Thanks for sharing ... and the ping.
My dad piloted a C-47 on D-Day...actually D-Day minus 1...he dropped the Pathfinders...the select paratroops who went in blind to mark the landing zones for the first wave. His plane was shot down..he jumped...luckily..landed amid American troops..got back to England 3 days later...and was back flying the next day...
I thought the losses were worse..the real problem was that moist of the paratroops that did jump successfully were dropped miles from their targets..
My understanding is that most of the men in that pic were KIA/WIA within hours of it being taken....
Great post. Still trying to imagine 1250 C-47s in three streams 300 miles long roaring across the English Channel at night. Add the towed gliders and my circuit breakers shut down.
"... God was an ally in this great cause."
"So the night before the invasion, when Colonel Wolverton asked his parachute troops to kneel with him in prayer, he told them, 'do not bow your heads but look up, so you can see God and ask his blessing in what we are about to do'."
1250 c-47s would be about 16 miles if laid end to end. Three columns, just over five miles each. That leaves 294 miles of space for gliders and group separation,
Still a big bunch of planes though.
That is great. I think I have Reagan’s speech as one of my links. I would love to work that into my narrative.
At jump school in 1972, we were still in some of the old wooden barracks.
Many of those C47’s made three round trips.
I had not realized that. But of course if each has a stick of 11, then at most 13,350 are dropped on the continent the first time around.

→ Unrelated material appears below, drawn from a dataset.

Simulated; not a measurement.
{"formula": "C7H5N3S2", "space_group": "P2_1/c", "property": "band gap", "method": {"name": "HSE06, without phonons or spin–orbit coupling, but for the values that name the coupling", "program": "dft", "known_error": ""}, "notes": ["HSE06's band edges were sought on its k-mesh, at points where the ground state's bands lie at or near their edges, and where its own levels pointed to a narrower gap. So a place that symmetry doesn't fix is usually taken from those bands, and is only rough.", "Coordinates of k are in the reciprocal axes of the conventional cell."], "values": {"band_gap_eV": 2.81, "gap_type": "indirect", "valence_top_at": "zone-boundary point k = (0.5, 0, 0)", "conduction_bottom_at": "near k = (0.3, 0.04, 0.37)", "least_direct_gap_eV": 2.89, "least_direct_gap_at": "near k = (0.39, 0, 0.33)", "band_gap_with_spin_orbit_eV": 2.81}, "structure": {"cell": {"a": 7.758, "b": 15.943, "c": 6.576, "beta": 103.95}, "sites": [["C", "4e", 0.0189, 0.2384, 0.1307], ["C", "4e", 0.0727, 0.0931, 0.2099], ["C", "4e", 0.1016, 0.5874, 0.2666], ["C", "4e", 0.1334, 0.1706, 0.1574], ["C", "4e", 0.1874, 0.0198, 0.238], ["C", "4e", 0.2058, 0.6589, 0.2972], ["C", "4e", 0.4238, 0.5857, 0.763], ["H", "4e", 0.062, 0.2001, 0.5919], ["H", "4e", 0.1532, 0.5283, 0.2255], ["H", "4e", 0.2379, 0.6743, 0.8303], ["H", "4e", 0.2669, 0.179, 0.137], ["H", "4e", 0.3415, 0.6579, 0.2802], ["N", "4e", 0.1377, 0.5539, 0.7869], ["N", "4e", 0.1476, 0.7332, 0.3482], ["N", "4e", 0.2677, 0.6104, 0.8012], ["S", "4e", 0.401, 0.1456, 0.7325], ["S", "4e", 0.4037, 0.0213, 0.2036]], "relaxed_in": "r²SCAN+rVV10", "starting_structure": "a measured one from the Crystallography Open Database"}, "ground_state": {"method": "r²SCAN+rVV10", "program": "dft", "energy_above_hull_meV_per_atom": 249, "band_gap_eV": 2.13, "magnetic_order": "none"}, "notes_on_the_results": {"notes": ["Spin–orbit coupling doesn't change the gap in r²SCAN on this structure, and so is taken not to change HSE06's."]}, "run_times": {"this_property": ["HSE06 single point with band energies (68 atoms, 12 k-points, bands at 8 k-points): 63 s on 32 vCPUs (Intel Xeon).", "r²SCAN single point, 2 runs (68 atoms): 16 s (12 k-points) and 30 s (60 k-points) on 16 vCPUs (Intel Xeon).", "r²SCAN single point with band energies, 3 runs (68 atoms, 12 k-points): from 11 s (bands at 25 k-points) to 53 s (bands at 47 k-points) on 16 vCPUs, summing to 99 s.", "r²SCAN+SOC single point with band energies (68 atoms, 12 k-points, with a search for the band edges over many further k-points): 19 s on 16 vCPUs (AMD EPYC).", "Together these used 77 vCPU-minutes.", "Of these, the runs added for a study of the band edges with spin–orbit coupling (methods run: r²SCAN, r²SCAN+SOC) used 44 vCPU-minutes.", "A calculation may also rest on runs that weren't added for it."]}}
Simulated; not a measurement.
{"formula": "Li5Sr2Ag5", "space_group": "Pmmm", "property": "Bader charges", "method": {"name": "r²SCAN, with Bader's analysis of the density", "program": "our DFT code", "known_error": "In our tests on over 100 crystals, our DFT code's and VASP's mean charges of an element differed by 0.01 e in the median, and by about 0.3 e at most, in perchlorates, where our DFT code's match a calculation with all the electrons."}, "notes": ["Sites are numbered by element in the order of the structure's list, and are given only where an element's atoms differ by 0.05 e or more.", "A Bader charge is not an oxidation state: in a salt it's usually smaller, and in an alloy it also counts how the atoms share the space.", "Our own script averages the atoms' charges, and gives any maximum of the density on a bond between two like atoms of a non-metal or metalloid to those atoms.", "Electrons between the atoms, as in an electride, count as an atom's unless the density has a maximum there."], "values": {"mean_charges_e": {"Li": 0.85, "Sr": 1.28, "Ag": -1.36}, "charges_of_unlike_sites_e": {"Sr1": 1.33, "Sr2": 1.23, "Ag1": -1.02, "Ag2": -1.82, "Ag3": -1.07}, "mean_basin_volumes_Å3": {"Li": 4.0, "Sr": 22.9, "Ag": 38.6}}, "structure": {"cell": {"a": 4.594, "b": 5.595, "c": 10.077}, "sites": [["Li", "1a", 0, 0, 0], ["Li", "4u", 0, 0.2531, 0.257], ["Sr", "1d", 0.5, 0, 0.5], ["Sr", "1f", 0.5, 0.5, 0], ["Ag", "1g", 0, 0.5, 0.5], ["Ag", "2s", 0.5, 0, 0.1731], ["Ag", "2t", 0.5, 0.5, 0.3267]], "relaxed_in": "r²SCAN", "starting_structure": "a calculated one from the Alexandria database"}, "ground_state": {"method": "r²SCAN", "program": "our DFT code", "energy_above_hull_meV_per_atom": 12, "magnetic_order": "none"}, "run_times": {"this_property": ["Our DFT code, r²SCAN single point with Bader charges (12 atoms, 360 k-points): 13 s on 16 vCPUs (Intel Xeon)."]}}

Affectionately known as Splinter Village. They were still using them to house junior NCOs when I was there from 79-82.
Splinter Village, that’s pretty good, is there any history for them?

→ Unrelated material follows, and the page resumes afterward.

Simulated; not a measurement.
{"formula": "V6GaSb", "space_group": "Pm-3", "property": "magnetic ground state among collinear orders", "method": {"name": "r²SCAN", "program": "dft", "known_error": "On metals of V to Ni other than oxides and halides in our tests, it told rightly whether a magnet has a net moment or is an antiferromagnet in 82 of 96, made strong magnets' net moments 14% too large on average, and gave moments to 13 of 22 that have no magnetic order. Its competing phases and elements may have used any of our builds. Put on one zero, their energies agreed within 0.13 meV per atom in nine of ten, but about one magnetic run in fifty ended in another state."}, "notes": ["The moments are spins alone, and a site's is that within a sphere whose radius is about 0.4 of its atom's shortest bond.", "The values with spin–orbit coupling rest on a further run, with no atom moved and the spins started along c. All the others leave it out.", "Moments that are too large can reverse the polarisation's sign, as they do in iron.", "In our tests r²SCAN made most magnetic metals' net moments too large, a few by over half. A weak moment can be several times too large, and even a large one may not be real."], "caution": "Some of these results are doubtful; see the notes after them.", "values": {"magnetic_order": "ferrimagnetic", "kind_of_order_is_decided_in_this_method": true, "net_moment_μB_per_formula_unit": 1.21, "magnetisation_T": 0.12, "site_moments_μB": {"V": {"from": -0.55, "to": 0.7}}, "spin_polarisation_at_fermi_level_percent": -33, "with_spin_orbit": {"sizes_of_spin_moments_μB": {"V": {"from": 0.16, "to": 0.64}}, "net_spin_moment_μB_per_formula_unit": 1.07}, "without_it_on_the_same_k_points": {"sizes_of_spin_moments_μB": {"V": {"from": 0.16, "to": 0.64}}, "net_spin_moment_μB_per_formula_unit": 1.07}, "list_of_orders": [{"order": "parallel spins (0.2 μB on V)", "energy_meV_per_magnetic_atom": 0}, {"order": "spins opposed in all of the V–V pairs at 2.34 Å (0.6 μB on only 1/3 of the V)", "energy_meV_per_magnetic_atom": 2.6}, {"order": "spins opposed in all of the V–V pairs at 2.34 Å and half at 2.96 Å (0.2 μB on V)", "energy_meV_per_magnetic_atom": 8.9}, {"order": "no moments", "energy_meV_per_magnetic_atom": 10.1}]}, "structure": {"cell": {"a": 4.845}, "sites": [["V", "6f", 0.2419, 0, 0.5], ["Ga", "1a", 0, 0, 0], ["Sb", "1b", 0.5, 0.5, 0.5]], "relaxed_in": "r²SCAN", "starting_structure": "a calculated one from the Materials Project"}, "ground_state": {"method": "r²SCAN", "program": "dft", "energy_above_hull_meV_per_atom": 47}, "notes_on_the_results": {"notes": ["By their coarse meshes of k-points, the list's energies can be several meV off.", "The polarisation is averaged over about 0.1 eV, and is negative since it favours the minority spin.", "Spins are opposed in all of the V–V pairs at 2.34 Å and in all at 2.50 Å.", "This is the lowest state found from 11 collinear starts. The list's distances and energies, per magnetic atom, are from rougher runs with fewer k-points, on the structure relaxed from parallel spins. The order that ends lowest has 1/3 at 2.34 Å and 1/3 at 2.96 Å opposed. With the two compared states relaxed and with the full k-points, this state lies 4.1 meV per magnetic atom below parallel spins. The atoms that count as magnetic here are 1/3 of the V.", "In its magnetic order, a distortion strains the crystal by up to 0.5% and shifts atoms by up to 0.02 Å, which is averaged out in the structure that is given."]}}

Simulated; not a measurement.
{"formula": "Ti3VNi2", "space_group": "Pmma", "property": "electric field gradients and quadrupole couplings", "method": {"name": "r²SCAN", "program": "our DFT code", "known_error": "In our tests on 74 crystals, none a known magnet or with a U, 83 quadrupole couplings lay typically 10% from the measured ones, but small ones can be far off, and in four salts with nearly degenerate d orbitals Fe's Mössbauer splittings were mostly 1.6 to 3 times too large."}, "notes": ["The gradients are for atoms at rest. Vzz is the tensor's principal value of largest size. A coupling is the size of eQVzz/h, for the isotope's tabulated quadrupole moment Q (Stone, IAEA, INDC(NDS)-0833, 2021). A site's number counts its element's sites in the structure's order.", "The gradient at Ni is less sure than the known error says. In our repeats of gradients over 0.3 × 10²¹ V/m² that passed our other checks, our DFT code's and VASP's sizes differed by over a quarter at 17 of 48 sites of Ni and 12 of 44 of Ir, against 4% of all others.", "The gradients are those of the magnetic state, whose order, uneven filling of the orbitals or slight distortion can give a site a gradient or an asymmetry that the structure's symmetry forbids. Where it makes a site's atoms differ, the largest is given. An NQR line leaves out the hyperfine field of that order, which would split it.", "The remaining notes are on the crystal's structure and ground state.", "r²SCAN can give a metal moments that are too large, or that the real one lacks, and can choose the wrong order."], "caution": "Some of these results are doubtful; see the notes after them.", "values": {"sites": {"Ti1": {"Vzz_1e21_V_per_m2": 3.06, "asymmetry": 0.34, "isotope": "49Ti", "quadrupole_coupling_size_MHz": 18.3, "highest_NQR_line_MHz": 3.87}, "Ti2": {"Vzz_1e21_V_per_m2": -2.52, "asymmetry": 0.22, "isotope": "49Ti", "quadrupole_coupling_size_MHz": 15.0, "highest_NQR_line_MHz": 3.21}, "V": {"Vzz_1e21_V_per_m2": 4.56, "asymmetry": 0.73, "Vzz_axis": "along b", "isotope": "51V", "quadrupole_coupling_size_MHz": 5.73, "highest_NQR_line_MHz": 1.16}, "Ni": {"Vzz_1e21_V_per_m2": -1.4, "asymmetry": 0.43, "isotope": "61Ni", "quadrupole_coupling_size_MHz": 5.47, "highest_NQR_line_MHz": 2.82}}}, "structure": {"cell": {"a": 4.242, "b": 8.745, "c": 4.549}, "sites": [["Ti", "2e", 0.25, 0, 0.227], ["Ti", "4k", 0.25, 0.3232, 0.237], ["V", "2f", 0.25, 0.5, 0.7334], ["Ni", "4k", 0.25, 0.1548, 0.6895]], "relaxed_in": "r²SCAN", "starting_structure": "a calculated one from the Alexandria database"}, "ground_state": {"method": "r²SCAN", "program": "our DFT code", "energy_above_hull_meV_per_atom": 30, "magnetic_order": "antiferromagnetic"}, "notes_on_the_results": {"notes": ["By Löwdin's projections, V's d orbitals hold 4.00 electrons, and dxy + dx²−y² − (dxz + dyz)/2 − dz² is +0.04, with z along the axis of Vzz. These counts move charge from anions to cations, so they compare only between sites with like neighbours, and to about 0.03 electron. A positive imbalance makes Vzz more positive, but uneven p orbitals, which aren't counted, often outweigh it.", "At Ti1, Ti2 and Ni, a coarser mesh of k-points may change the gradient by up to a quarter, or by 0.04 × 10²¹ V/m² where it is small.", "The remaining notes are on the crystal's structure and ground state.", "The crystal's relaxation began in space group P4/mmm with 6 atoms in the primitive cell, and didn't keep that symmetry.", "Against the structure on which the magnetic orders were first compared, the lowest one's relaxation strains the crystal by up to 4.8% and shifts atoms by up to 0.26 Å."]}, "run_times": {"this_property": ["Our DFT code, r²SCAN single point with electric field gradients, 2 runs (24 atoms, spin-polarised): 47 s (256 k-points) and 2.0 min (550 k-points) on 16 vCPUs (AMD EPYC).", "Our DFT code, r²SCAN single point (24 atoms, 256 k-points, spin-polarised): 80 s on 16 vCPUs (AMD EPYC).", "Together these used 66 vCPU-minutes."]}}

Benning was also where I saw my first concrete barracks I guess it was the last week, or last few days or something. I preferred the old open bay wooden barracks.
Splinter Village is now home to the various post facilities like housing, finance, etc. A mini-mall of Army bureaucracy, basically, but at least it’s all in one place.

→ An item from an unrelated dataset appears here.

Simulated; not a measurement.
{"formula": "Mg2In3Sn2", "space_group": "P-1", "property": "electric field gradients and quadrupole couplings", "method": {"name": "r²SCAN", "program": "dft", "known_error": "In our tests on 74 crystals, 83 quadrupole couplings of various elements lay typically 10% from the measured ones, and within 25% four times in five, though small ones can be far off."}, "notes": ["The gradients are for atoms at rest. Vzz is the tensor's principal value of largest size. A coupling is the size of eQVzz/h, for the isotope's tabulated quadrupole moment Q (Stone, IAEA, INDC(NDS)-0833, 2021). A site's number counts its element's sites in the structure's order.", "Spin–orbit coupling is left out, which can move the gradients at and beside In and Sn. In our tests it moved some heavy elements' by next to nothing, and Bi's in Bi₂Se₃ by over half.", "The remaining notes are on the crystal's structure and ground state.", "r²SCAN puts grey tin, the reference for Sn, about 0.1 eV per atom too far below white tin, the metal (against the real difference in Mehl et al., arXiv:2010.07168). So a metal's formation energy can be about 0.1 eV too high for each Sn atom, as our fit to measured intermetallics also finds, with a wide scatter. That changes its energy above the hull only where elemental Sn is a competing phase."], "caution": "Some of these results are doubtful; see the notes after them.", "values": {"sites": {"Mg": {"Vzz_1e21_V_per_m2": 0.15, "asymmetry": 0.25, "isotope": "25Mg", "quadrupole_coupling_size_MHz": 0.735, "highest_NQR_line_MHz": 0.218}, "In1": {"Vzz_1e21_V_per_m2": 6.0, "asymmetry": 0.5, "Vzz_axis": "at 84° to its shortest bond (to In)", "isotope": "115In", "quadrupole_coupling_size_MHz": 112, "highest_NQR_line_MHz": 18.3}, "In2": {"Vzz_1e21_V_per_m2": 4.92, "asymmetry": 0.51, "Vzz_axis": "at 80° to its shortest bond (to In)", "isotope": "115In", "quadrupole_coupling_size_MHz": 91.8, "highest_NQR_line_MHz": 15.0}, "Sn": {"Vzz_1e21_V_per_m2": 5.81, "asymmetry": 0.84}}}, "structure": {"cell": {"a": 5.638, "b": 5.598, "c": 5.788, "alpha": 101.46, "beta": 99.51, "gamma": 98.37}, "sites": [["Mg", "2i", 0.4272, 0.8455, 0.7167], ["In", "1a", 0, 0, 0], ["In", "2i", 0.1361, 0.279, 0.557], ["Sn", "2i", 0.3079, 0.5967, 0.1536]], "relaxed_in": "r²SCAN", "starting_structure": "a calculated one from the Alexandria database"}, "ground_state": {"method": "r²SCAN", "program": "dft", "energy_above_hull_meV_per_atom": 100, "magnetic_order": "none"}, "notes_on_the_results": {"notes": ["By Löwdin's projections, In1's p orbital along the axis of Vzz holds 0.57 electrons, and the two across it 0.77 each on average; In2's p orbital along the axis of Vzz holds 0.61 electrons, and the two across it 0.75 each on average. These counts move charge from anions to cations, so they compare only between sites with like neighbours, and to about 0.03 electron. In our tests such counts followed large changes of a gradient, but not always those of about 10%.", "At Mg and Sn, a coarser mesh of k-points may change the gradient by up to a quarter, or by 0.04 × 10²¹ V/m² where it is small.", "Where the asymmetry is near 1, Vzz's sign and axis say little."]}, "run_times": {"this_property": ["r²SCAN single point with electric field gradients, 2 runs (7 atoms): 21 s (1,144 k-points) and 39 s (2,640 k-points) on 16 vCPUs (AMD EPYC).", "r²SCAN single point (7 atoms, 588 k-points): 21 s on 16 vCPUs (AMD EPYC).", "Together these used 22 vCPU-minutes."]}}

I stopped by there in 2002 after watching my son graduate from Airborne School. All of those old barracks are gone now- nothing left but a few bricks from the chimney stacks. The company street was even pulled up. A damned shame. That place has some real history attached to it. It's the same locale where Infantry OCS was based during WWII.
I would lay on my bunk in those wooden barracks and think about the history of what we were doing.
I can get a little lost in my thoughts on history at times, and was shocked when our bus pulled up to the black hats for the jump part, and they all seemed to have heavy German accents, it was pretty funny for me, being barked at by Krauts, you “vill leeve” the bus, now!!!.
LOL. Well, they did have the mannerisms down for that. I remember them popping out of nowhere from the scrub on Fyrar DZ and yelling at us to double time off the drop zone.